5-2-1. Memory Interface Files
5-2-2. Usage Guidelines
5-2-3. Memory Ownership
+ 5-2-4. OOM Killer
5-3. IO
5-3-1. IO Interface Files
5-3-2. Writeback
@@ -1043,6 +1044,28 @@ PAGE_SIZE multiple when read back.
high limit is used and monitored properly, this limit's
utility is limited to providing the final safety net.

+ memory.oom_group
+ A read-write single value file which exists on non-root
+ cgroups. The default is "0".
+ If set, OOM killer will consider the memory cgroup as an
+ indivisible memory consumers and compare it with other memory
+ consumers by it's memory footprint.
+ If such memory cgroup is selected as an OOM victim, all
+ processes belonging to it or it's descendants will be killed.
+ This applies to system-wide OOM conditions and reaching
+ the hard memory limit of the cgroup and their ancestor.
+ If OOM condition happens in a descendant cgroup with it's own
+ memory limit, the memory cgroup can't be considered
+ as an OOM victim, and OOM killer will not kill all belonging
+ tasks.
+ Also, OOM killer respects the /proc/pid/oom_score_adj value -1000,
+ and will never kill the unkillable task, even if memory.oom_group
+ is set.
A read-only flat-keyed file which exists on non-root cgroups.
The following entries are defined. Unless specified
@@ -1246,6 +1269,34 @@ to be accessed repeatedly by other cgroups, it may make sense to use
POSIX_FADV_DONTNEED to relinquish the ownership of memory areas
belonging to the affected files to ensure correct memory ownership.

+OOM Killer
+Cgroup v2 memory controller implements a cgroup-aware OOM killer.
+It means that it treats cgroups as first class OOM entities.
+Under OOM conditions the memory controller tries to make the best
+choice of a victim, looking for a memory cgroup with the largest
+memory footprint, considering leaf cgroups and cgroups with the
+memory.oom_group option set, which are considered to be an indivisible
+memory consumers.
+By default, OOM killer will kill the biggest task in the selected
+memory cgroup.

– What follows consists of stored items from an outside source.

* ordered InAs0.875Sb0.125 in #121, substitutional Sn impurity at the In site (next to 3 As and 1 Sb), site fraction 1/16: HSE calculated energy gap between occupied and unoccupied states 0.000 eV
* BeCd4Te5 in Imm2, neutral Te vacancy (next to 1 Be), 30-atom cell: BEEF-vdW calculated largest spacing between adjacent energy levels near the Fermi level 1.148 eV, calculated energy gap between occupied and unoccupied states 1.148 eV
* C2NH8Br in P21/m, Se substituting for Br, 1 in 4: rVV10 net spin magnetisation per cell 1 μ_B, maximum local spin moment 0.487 μ_B
* SrHI, substitutional S impurity at the I site in a sheet, site fraction 1/8: HSE (remark: doubtful: two programs disagree under PBEsol) maximum local spin moment 0.730 μ_B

Computed values

Na₄CoGa₃O₈ [R3̄m] | r2SCAN+rVV10 | shear modulus 105 GPa | tensile modulus 259 GPa
Li₂PdH₃ [Immm] | DFT-r2SCAN | shear modulus 31 GPa | tensile modulus 79 GPa
HfTa₉Nb₂C₆ [P31m] | DFT-r2SCAN | shear modulus 142 GPa | tensile modulus 359 GPa
Zr2S3 [R-3] | r2SCAN+rVV10 | shear modulus 51 GPa | tensile modulus 127 GPa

First-principles data

At the HSE06 level, C on Si's site in zinc-blende SiGe [F-43m] (an ordered alloy, in its lowest form at each charge) (remark: the same atoms are lower as another defect; not checked against measurements) shows a ΔEf (q = 0) at a hydrostatic volume change ΔV/V0 = -1.5% of -188 meV, a ΔEf (q = 0) at a hydrostatic volume change ΔV/V0 = +1.5% of 180 meV, a strain-induced shift in formation energy under -2% in-plane biaxial strain on (001), charge state q = 0 of -330 meV, a strain-induced shift in formation energy under +2% in-plane biaxial strain on (001), charge state q = 0 of 304 meV, a formation energy relative to the unstrained crystal at -1% strain under [110] uniaxial stress, defect charge 0 of -77 meV and a formation energy relative to the unstrained crystal at +1% strain under [110] uniaxial stress, defect charge 0 of 75 meV.
According to harmonic transition-state theory on optB88-vdW//rev-vdW-DF2, the elementary step CH3C(C)C(CH2)CH2* + O* → CH3C(C)C(CH)CH2* + OH* on Ru(10-15) (remark: the same calculation in rev-vdW-DF2 missed its lab check on barriers; a much lower path may exist) has a log10 of the forward rate constant in s⁻¹ at 200 °C, per site at unit coverages of -7.1, a log10 of the forward rate constant in s⁻¹ at 300 °C, per site at unit coverages of -3.6, a log10 of the forward rate constant in s⁻¹ at 400 °C, per site at unit coverages of -1.1 and a lg(k_rev/s⁻¹) at 300 °C, site-normalised, unit coverages of 2.1.
According to HISS, the N dopant at the O site of amorphous In-Zn-O with cation ratio In:Zn = 1:3 (remark: a learned potential made the glass; not checked against measurements, and a related check on crystals missed) has a standard deviation of the (+1/-1) charge transition level over sites of 0.33 eV and a std. dev. among sites of the +1/-1 transition energy level w.r.t. the VBM of 0.33 eV.
According to harmonic transition-state theory on optB88-vdW//rev-vdW-DF2, the reaction CH3CHCH* → CH2CHCH* + H* on Si-terminated hexagonal MoSi2(10-11) (remark: the same calculation in rev-vdW-DF2 missed its lab check on barriers) has a base-10 logarithm of the forward reaction rate constant in s⁻¹ at 200 °C of 1.6, a base-10 logarithm of the forward reaction rate constant in s⁻¹ at 300 °C of 3.6, a base-10 logarithm of the forward reaction rate constant in s⁻¹ at 400 °C of 5.0 and a lg(k_rev/s⁻¹) at 300 °C, site-normalised, unit coverages of 3.1.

{"compound": "intermetallic AgRh3Pt5", "space_group": "Fmm2", "method": "DFT (r2SCAN)", "DOS within ~0.4 eV of EF [states/eV per atom]": 1.529}
{"compound": "intermetallic Y3Zn2Ga", "system": "(110)-oriented film, approximately 8 Å thick, with Al on the outermost Ga sites", "method": "hybrid DFT (HSE06)", "DOS within ~0.2 eV of EF [states/eV per atom]": 0.595}
{"compound": "intermetallic RhCo3Pt", "system": "(11-20)-oriented film, approximately 8 Å thick, with Ni on the outermost Rh sites", "method": "hybrid DFT (HSE06)", "computed band gap [eV]": 0.0}
{"compound": "In2NP", "space_group": "P3m1", "system": "point defect v_In^{×} (site 4 of 6), 36-atom supercell, elemental reference states", "method": "WC", "remark": "doubtful: it includes the strain energy of another functional's geometry", "defect formation enthalpy ΔHf [eV]": 4.3}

{"formula": "CsTlMo2F6", "sg": "C2", "xc": "r2SCAN+U", "largest atomic moment [μB]": 2.22, "magnetisation [T]": 0.00, "lead of parallel spins over the best other order [meV per magnetic atom]": -9}
{"formula": "NaBaInP2", "sg": "I-4m2", "xc": "HSEsol", "net moment [μB/atom]": 0.00}
{"formula": "La4Sn2ICl3", "sg": "P3m1", "xc": "r2SCAN+rVV10", "net moment [μB/atom]": 0.00}
{"formula": "LaIrH6", "sg": "R-3m", "xc": "PBE", "density [g/cm³]": 7.16, "energy above competing phases [meV/atom]": -125, "cohesive energy [eV/atom]": 3.56}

A user can change this behavior by enabling
+the per-cgroup memory.oom_group option. If set, it causes
+the OOM killer to kill all processes attached to the cgroup,
+except processes with oom_score_adj set to -1000.
+This affects both system- and cgroup-wide OOMs. For a cgroup-wide OOM
+the memory controller considers only cgroups belonging to the sub-tree
+of the OOM'ing cgroup.
+The root cgroup is treated as a leaf memory cgroup, so it's compared
+with other leaf memory cgroups and cgroups with oom_group option set.
+If there are no cgroups with the enabled memory controller,
+the OOM killer is using the "traditional" process-based approach.